A Dhaka court on Wednesday issued an arrest warrant against Nobel laureate and Grameen Bank founder Muhammad Yunus after he failed to appear in person before it in a case of an alleged labour law violation.
Yunus is chairman of GC, did not attend the hearing because he was in abroad. The chief executive officer and a senior manager at the company appeared at the court and secured bail, Nuruzzaman said.
“He (Yunus) left Bangladesh before receiving any summons for appearing before the court.
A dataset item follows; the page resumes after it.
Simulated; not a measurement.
{"material": "amorphous Sb₂₀Ge₁₆Se₆₄", "nominal_atomic_percent": {"Ge": 16.0, "Sb": 20.0, "Se": 64.0}, "how_its_cells_were_made": "A learned potential (a NEP) cooled 6 melts of about 100 atoms (starting temperature 1200 K) at 0.7 K/ps, under 0.3 GPa, and another, PET-MAD, annealed them. VASP, in r²SCAN+rVV10 without spin, then relaxed each glass's atoms and volume at 0 K. The melts were cooled under a load, which was chosen to bring six trial glasses near their measured densities. So fast a quench leaves more disorder than a real glass has, and the composition may really crystallise or unmix.", "cell": "Number 3 of 6. One cell's values scatter about the glass's.", "atoms_in_the_cell": {"Ge": 16, "Sb": 20, "Se": 64}, "structure": {"method": "A learned potential's quench, last relaxed in r²SCAN+rVV10 by our DFT code.", "cubic_cell_side_angstrom": 14.394, "positions_angstrom": {"Ge": [[7.54, 12.16, 11.66], [4.33, 0.15, 3.49], [8.08, 9.61, 0.04], [2.51, 2.17, 13.17], [8.6, 4.62, 0.22], [3.99, 1.68, 9.08], [10.09, 3.86, 2.91], [4.52, 7.62, 9.26], [0.73, 14.03, 11.24], [2.67, 6.12, 4.25], [7.76, 5.97, 8.6], [2.19, 8.77, 1.22], [13.29, 2.67, 12.65], [12.89, 8.31, 8.2], [3.0, 11.75, 1.27], [13.01, 8.64, 0.95]], "Sb": [[9.36, 3.74, 10.64], [12.12, 13.35, 1.96], [7.7, 9.24, 4.1], [12.0, 11.28, 5.5], [3.36, 2.68, 5.63], [10.22, 4.12, 6.66], [6.84, 6.47, 12.39], [11.67, 0.53, 5.22], [8.13, 13.24, 1.42], [11.13, 7.18, 3.25], [0.18, 11.15, 13.27], [3.63, 9.35, 5.92], [0.29, 4.78, 0.54], [2.65, 5.02, 10.63], [14.24, 5.21, 7.63], [8.8, 10.46, 7.6], [6.49, 2.3, 2.2], [12.97, 11.51, 9.6], [12.33, 1.69, 8.73], [6.31, 13.54, 8.81]], "Se": [[6.51, 0.67, 4.26], [3.86, 5.57, 8.31], [3.81, 7.21, 11.53], [7.53, 0.03, 10.97], [1.44, 4.09, 4.34], [9.68, 2.09, 8.3], [6.74, 0.7, 0.19], [9.45, 5.84, 12.74], [2.1, 13.69, 0.24], [3.89, 2.06, 2.14], [3.78, 13.73, 9.42], [2.6, 4.63, 13.69], [12.25, 10.58, 14.31], [8.52, 5.65, 2.4], [9.27, 2.54, 4.67], [13.39, 8.55, 3.28], [0.46, 13.47, 9.01], [2.62, 0.22, 5.12], [2.09, 2.55, 7.94], [13.29, 13.33, 12.54], [12.17, 4.79, 3.55], [6.66, 7.8, 0.39], [11.46, 1.61, 11.82], [0.23, 10.03, 10.96], [9.25, 10.28, 2.0], [0.55, 7.88, 14.12], [10.51, 12.43, 7.33], [2.84, 13.41, 12.34], [10.06, 5.87, 9.23], [3.43, 9.58, 8.5], [6.83, 4.4, 10.11], [0.78, 2.08, 11.19], [4.8, 12.36, 2.68], [14.24, 2.14, 0.36], [6.81, 11.7, 13.98], [5.99, 11.08, 10.36], [9.29, 9.2, 12.39], [9.99, 2.78, 0.81], [3.7, 10.01, 14.24], [5.93, 1.78, 7.83], [6.89, 8.1, 9.2], [14.01, 10.31, 7.45], [12.47, 6.77, 6.45], [0.07, 7.09, 9.48], [11.04, 9.16, 9.32], [12.43, 1.39, 2.93], [3.49, 7.06, 2.2], [11.27, 7.1, 0.69], [9.78, 11.39, 11.7], [13.28, 5.03, 12.78], [13.71, 13.19, 5.37], [4.89, 5.55, 4.91], [7.75, 5.05, 6.44], [1.39, 10.54, 2.59], [12.83, 4.1, 9.53], [4.21, 2.88, 11.22], [6.39, 4.26, 13.82], [1.67, 7.64, 5.72], [13.06, 2.57, 6.33], [10.37, 12.76, 3.78], [5.61, 7.6, 5.84], [6.98, 11.18, 5.62], [10.29, 13.77, 0.13], [9.63, 8.75, 5.81]]}}, "density": {"method": "The volume that VASP's r²SCAN+rVV10 gave after the learned potential's quench.", "known_error": "It was about 4% under the measured density in 32 chalcogenide glasses and films.", "g_per_cm3": 4.82}, "thermal_conductivity": {"method": "Calculated by the harmonic theory of Allen and Feldman, in r²SCAN+rVV10 without spin, by our plane-wave PAW DFT code. That relaxed the cell's atoms again at its volume, to 0.003 eV/Å, and found its force constants by perturbation theory, at 300 eV and Γ. They were interpolated to 4×4×4 wavevectors, with the long-ranged forces of the Born charges. A mode's diffusivity sums its couplings to the others by the heat flux, and we gave that sum's delta function a Gaussian's standard deviation of 0.38 meV, which is four spacings of the lower half of the modes. The modes have Bose–Einstein statistics, and the structure is frozen at every temperature. Anharmonicity, the long free paths of sound waves, any electrons' heat and a film's interfaces are left out.", "known_error": "It usually reads low, and it failed its check on changes. For about 35 chalcogenide glasses and films at room temperature, it gave a median of about 0.75 of the measured value, and 0.6 to 1.15 for eight in ten. Most bulk selenides read about 0.7, as did Ge₂Sb₂Te₅, the best-measured film, while one laboratory's films and two Te-rich glasses mostly read high. It followed the changes among bulk Ge–Ga–Se glasses, but among like tellurides it did worse than assuming none. Other temperatures are unchecked, and many such glasses soften or crystallise below 600 K.", "at_300_k_w_per_m_k": 0.152, "along_x_y_and_z_at_300_k_w_per_m_k": [0.116, 0.178, 0.161], "by_temperature_w_per_m_k": {"100 K": 0.136, "150 K": 0.145, "200 K": 0.149, "250 K": 0.151, "300 K": 0.152, "400 K": 0.153, "500 K": 0.153, "600 K": 0.154}}, "dielectric_response": {"method": "Perturbation theory in r²SCAN+rVV10 by our DFT code, on one shifted k-point, with the ions' part from the harmonic modes at Γ. One soft mode can dominate that part in a cell.", "known_error": "These weren't checked against measurements, and defect levels in a quenched cell's gap can inflate them. In 99 chalcogenide cells the electronic constant was a median 6% above that of a method in VASP, and the static one 9%.", "electronic_dielectric_constant": 8.48, "static_dielectric_constant": 17.5, "mean_born_charges_e": {"Ge": 2.49, "Sb": 3.05, "Se": -1.57}}, "run_times": ["r²SCAN+rVV10 relaxation, perturbation theory with a field and Allen–Feldman sums in our DFT code (100 atoms): 1,305 s on 16 vCPUs (AMD EPYC)."]}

As soon as he returns, an appropriate legal step shall be taken,” Yunus’s lawyer Kazi Ershadul Alam told AFP.
On July 10, the Dhaka 3rd labour court — which was hearing a case of the sacking of three employees of Grameen Communications, the IT wing of Grameen Bank — ordered Yunus and two others to appear before it on October 8. Yunus is the chairman of Grameen Communications.
“Though the two senior officials of the Grameen Communications appeared before the court, Yunus failed to turn up, following which the chairman of the court, Rohibul Islam, issued the arrest warrant against him,” a court official said.
The court granted bail to the two company officials who appeared before it, he said.
Three former employees of the Grameen Communications have filed criminal cases against the company management after they were sacked in June for their role in the formation of the trade union at their workplace.
The 79-year-old economist has been at odds with Prime Minister Sheikh Hasina since 2007 when he made a brief foray into the country’s violent and polarised politics dominated by her family and her arch-rival Khaleda Zia.
Yunus was removed in 2011 as head of the micro-lender Grameen Bank that he founded, a move widely seen as orchestrated by PM Hasina.
Yunus set up the Grameen Bank in 1983 to make collateral-free micro-loans to rural and mostly women entrepreneurs. Its record in helping to reduce poverty earned him global fame and a Nobel Peace Prize.